When you walk in darkness, rely on God . . .
It’s not a question of if some crisis will come. It’s a matter of when it comes. You will be ready. A football player knows there will be painful physical contact in the next game. So he gets his body ready. You know there is a crisis down the road. So get ready. As Jesus said:
These things I have spoken to you, that in Me you may have peace. In the world you have tribulation, but take courage; I have overcome the world (John 16:33).
GOD’S WILL—TO SERVE
And He summoned the multitude with His disciples, and said to them, ”If anyone wishes to come after Me, let him deny himself, and take up his cross, and follow Me. For whoever wishes to save his life shall lose it; and whoever loses his life for My sake and the gospel’s shall save it. For what does it profit a man to gain the whole world, and forfeit his soul? (Mark 8:34-36).
The older we get, the more of this world’s things we accumulate, the more acclaim comes our way, the more we realize that there is an emptiness to it all.
Jesus gives us the reason here.
All such activity is marginal in His sight. We find ourselves by losing ourselves in working for His sake and the gospel’s.
James and John, two of Jesus’ disciples, once came to Him with this request:
”Teacher, we want You to do for us whatever we ask of You.” And He said to them, ”What do you want Me to do for You?” And they said to Him: ”Grant that we may sit in Your glory, one on Your right, and one on Your left” (Mark 10:35-37).
That’s long-range planning. They were applying for two key positions in heaven. Jesus explained that He did not have the authority to grant that request. When the rest of the disciples heard about it, they began to feel indignant toward James and John.
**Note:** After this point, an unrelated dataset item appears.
On a coarser k-mesh that both codes took, VASP's gap with the supercell's PAW files differs from our DFT code's in HSE06 by −0.065 eV (−2.1%), and in DD-RSH-CAM by −0.062 eV (−1.7%). The conduction-band bottom is set by our DFT code's gap, so depths below it from VASP's cells would change by as much against VASP's own.", "DD-RSH-CAM's share of exact exchange comes from the electronic permittivity in r²SCAN, and wasn't made self-consistent. Fitted to the screening in the random-phase approximation on r²SCAN's bands, its inverse range is 1.40 Å⁻¹.", "The search can still miss a lower structure. In 91 settled defects of a random sample, twelve further random starting structures at each charge that they held lowered the least energy at some Fermi level by over 0.1 eV in 11, in r²SCAN's first supercell. The median of those falls was 0.4 eV (17% of the gap), and the largest 1.9 eV. One of them proved to be only scatter in the size correction, and at least one more didn't hold in the larger supercell. Counting unstable charges too, 27 of 424 states fell by over 0.1 eV. This record's values include no such further search.", "To scale any error here, 0.1 eV is 3.3% of this crystal's gap in HSE06. The tests and other runs of ours that the methods' notes cite mostly used earlier builds of the programs."], "on r²SCAN": ["Aligned by the mean electrostatic potential, HSE06's valence-band top lies 0.37 eV below r²SCAN's, and its conduction-band bottom 0.55 eV above r²SCAN's, whose gap is 2.14 eV with the supercell's settings. Unless it is said below, a deep level stays put while those edges move, so its depth changes by that edge's shift.", "With r²SCAN, VASP also relaxed the states that are stable or nearly so in a larger supercell, of 115 atoms whose images lie 12.2 Å apart, and corrected them likewise. That changed their energies by 0.00 eV at 0. The results include those changes, while the structures are the first cell's. Any other charge takes the change of the nearest one that was repeated. Counting from the valence-band top, the first cell alone gave no level in the gap.", "The defect is neutral at every Fermi level, with no level in the gap.", "At a charge of 0, it has 5 O at 1.95 to 2.07 Å, where Ti had 5 O at 1.74 to 1.98 Å.", "Where Zr has a partly filled d or f shell, its levels are less sure, since r²SCAN misplaces such a shell.", "With the Fermi level at the valence-band top, the formation energy is 1.92 eV at a charge of +2. By these runs that charge is never stable, and in a larger cell the defect may not keep it.", "O₂ is taken as no richer than at 1000 K and 1 bar, and all else is at 0 K.", "In such a compound of Pb and Ti, HSE06's gap may be too wide as well as too narrow, and the levels' depths err with it. The edges' error also passes into the formation energies of charged states, and of those with a shallow or localised carrier.", "The chemical potentials rest on energies at 0 K in r²SCAN, by our DFT code, of the elements, the host and any competing phases, each relaxed within its symmetry and searched for lower magnetic states in small cells. Those phases were picked from lists of known and predicted crystals by earlier calculations and learned potentials' estimates, so one may have been missed. Unmeasured cells that seem to be only the host with a little of the guest weren't counted.", "The formation energy depends only on the difference between the two chemical potentials, and other pairs may give the same."], "on HSE06": ["Our DFT code then relaxed the perfect cell and two of the defect's structures in HSE06, on the same lattice. The perfect cell's atoms moved by up to 0.04 Å, which gained 0.22 eV, and the defect's structures were given the same moves beforehand. The valence-band top is the perfect cell's highest level, moved by HSE06's step from its k-point to the true top. The gap of 3.15 eV is HSE06's by our DFT code on r²SCAN's structure, plus the 0.09 eV by which relaxing widened it at the cell's k-point.", "At each structure's end our DFT code searched for a lower electronic state, with the net spin free. The atoms were held in that search, so it can miss a state that is lower only once they have moved. For the states that count it found none more than 0.03 eV lower.", "With r²SCAN, VASP also relaxed the states that are stable or nearly so in a larger supercell, of 115 atoms whose images lie 12.2 Å apart, and corrected them likewise. That changed their energies by 0.00 eV at 0. HSE06 wasn't run in that cell, and its energies at those charges are given the same changes. Any other charge takes the change of the nearest one that was repeated.", "The defect is neutral at every Fermi level, with no level found in the gap. No positive state was found to be stable in the gap. No negative state was found to be stable in the gap.", "Counting from the valence-band top, the study from r²SCAN's energies, in HSE06's gap of 3.06 eV on r²SCAN's structure, has no level in the gap.", "At a charge of 0, it has 5 O at 1.92 to 2.07 Å, where Ti had 5 O at 1.70 to 1.98 Å.", "The defect's own relaxation in HSE06 gained 0.03 eV at +2 and 0.01 eV at 0.", "Where Zr has a partly filled d or f shell, its levels are less sure, since its starting structures and spins come from semilocal functionals, and a hybrid too can misplace such a shell.", "In such a compound of Pb and Ti, HSE06's gap may be too wide as well as too narrow, and the levels' depths err with it."], "on DD-RSH-CAM": ["Our DFT code then relaxed the perfect cell and two of the defect's structures in DD-RSH-CAM, on the same lattice. The perfect cell's atoms moved by up to 0.05 Å, which gained 0.43 eV, and the defect's structures were given the same moves beforehand. The valence-band top is the perfect cell's highest level, moved by DD-RSH-CAM's step from its k-point to the true top. The gap of 3.88 eV is DD-RSH-CAM's by our DFT code on r²SCAN's structure, plus the 0.12 eV by which relaxing widened it at the cell's k-point. DD-RSH-CAM's share of exact exchange falls from 100% at short range to 17% at long range, which is the inverse of the crystal's electronic permittivity, and is half way between at 0.3 Å. Where a band edge is made of d levels whose shell isn't full, DD-RSH-CAM's gap can be far too wide: by 1 to 3 eV in the monoxides from MnO to NiO (Liu et al., 2020, J. Phys.: Condens. Matter 32, 015502). In our tests it is 0.7 eV too wide in TiO₂, whose shell is empty, and in LiCoO₂, whose cobalt has no moment, it is 6.5 eV where HSE06 gives 4.2.", "At each structure's end our DFT code searched for a lower electronic state, with the net spin free. The atoms were held in that search, so it can miss a state that is lower only once they have moved. For the states that count it found none more than 0.03 eV lower.", "With r²SCAN, VASP also relaxed the states that are stable or nearly so in a larger supercell, of 115 atoms whose images lie 12.2 Å apart, and corrected them likewise. That changed their energies by 0.00 eV at 0. DD-RSH-CAM wasn't run in that cell, and its energies at those charges are given the same changes. Any other charge takes the change of the nearest one that was repeated.", "The defect is neutral at every Fermi level, with no level found in the gap. No positive state was found to be stable in the gap (though the crossing (+2/0) lies only 0.27 eV inside the valence band). No negative state was found to be stable in the gap.", "Counting from the valence-band top, the study from r²SCAN's energies, in HSE06's gap of 3.1 eV, has no level in the gap.", "At a charge of 0, it has 5 O at 1.91 to 2.07 Å, where Ti had 5 O at 1.69 to 1.98 Å.", "At a charge of +2 it can rearrange, but the best such structure that was found misses being stable by 0.53 eV where it comes nearest: it has 6 O at 1.95 to 2.14 Å, where Ti had 5 O at 1.69 to 1.98 Å, and lies 0.6 Å off the site, and one O atom has moved 1.3 Å off its site, and two O have formed a bond of 1.44 Å.", "The defect's own relaxation in DD-RSH-CAM gained 0.07 eV at +2 and 0.01 eV at 0.", "Where Zr has a partly filled d or f shell, its levels are less sure, since its starting structures and spins come from semilocal functionals, and a hybrid too can misplace such a shell."]}, "run_times": ["HSE06 single point, with a search for lower states, in our DFT code (60 atoms): 396 s on 8 vCPUs (AMD EPYC).", "HSE06 relaxation, with a search for lower states, in our DFT code, 3 runs (60 atoms): 192 to 428 s each on 8 vCPUs (AMD EPYC, Intel Xeon).", "HSE06 band edges of the host in our DFT code (5 atoms): 8 s on 16 vCPUs (AMD EPYC).", "DD-RSH-CAM single point, with a search for lower states, in our DFT code (60 atoms): 433 s on 8 vCPUs (AMD EPYC).", "DD-RSH-CAM relaxation, with a search for lower states, in our DFT code, 3 runs (60 atoms): 428 to 583 s each on 8 vCPUs (AMD EPYC).", "DD-RSH-CAM band edges of the host in our DFT code (5 atoms): 13 s on 16 vCPUs (AMD EPYC).", "HSE06 single point of a reference in our DFT code, 2 runs (2 atoms): 37 to 41 s each on 8 vCPUs (AMD EPYC).", "r²SCAN single point, with a search for lower states, in our DFT code, 2 runs (60 atoms): 34 to 57 s each on 8 vCPUs (AMD EPYC, Intel Xeon).", "r²SCAN single point of a reference in our DFT code, 2 runs (2 atoms): 6 to 8 s each on 8 vCPUs (AMD EPYC)."]}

Then Jesus called all the disciples to Him. Instead of reprimanding James and John, as the disciples may have done, He told them how to be first. His instructions are most surprising to me. He said:
… whoever wishes to become great among you shall be your servant; and whoever wishes to be first among you shall be slave of all. For even the Son of Man did not come to be served, but to serve, and to give His life a ransom for many (Mark 10:43-45).
The spirit of a servant.
The happy physician, dentist, counselor, lawyer, builder, banker, husband, wife, father, or mother is the one who gives himself completely to the task. There may be rewards or there may not be. There may be appreciation or there may not be. A servant doesn’t perform services for rewards or appreciation. He serves in Jesus’ name and for His sake. He gives because he is a servant.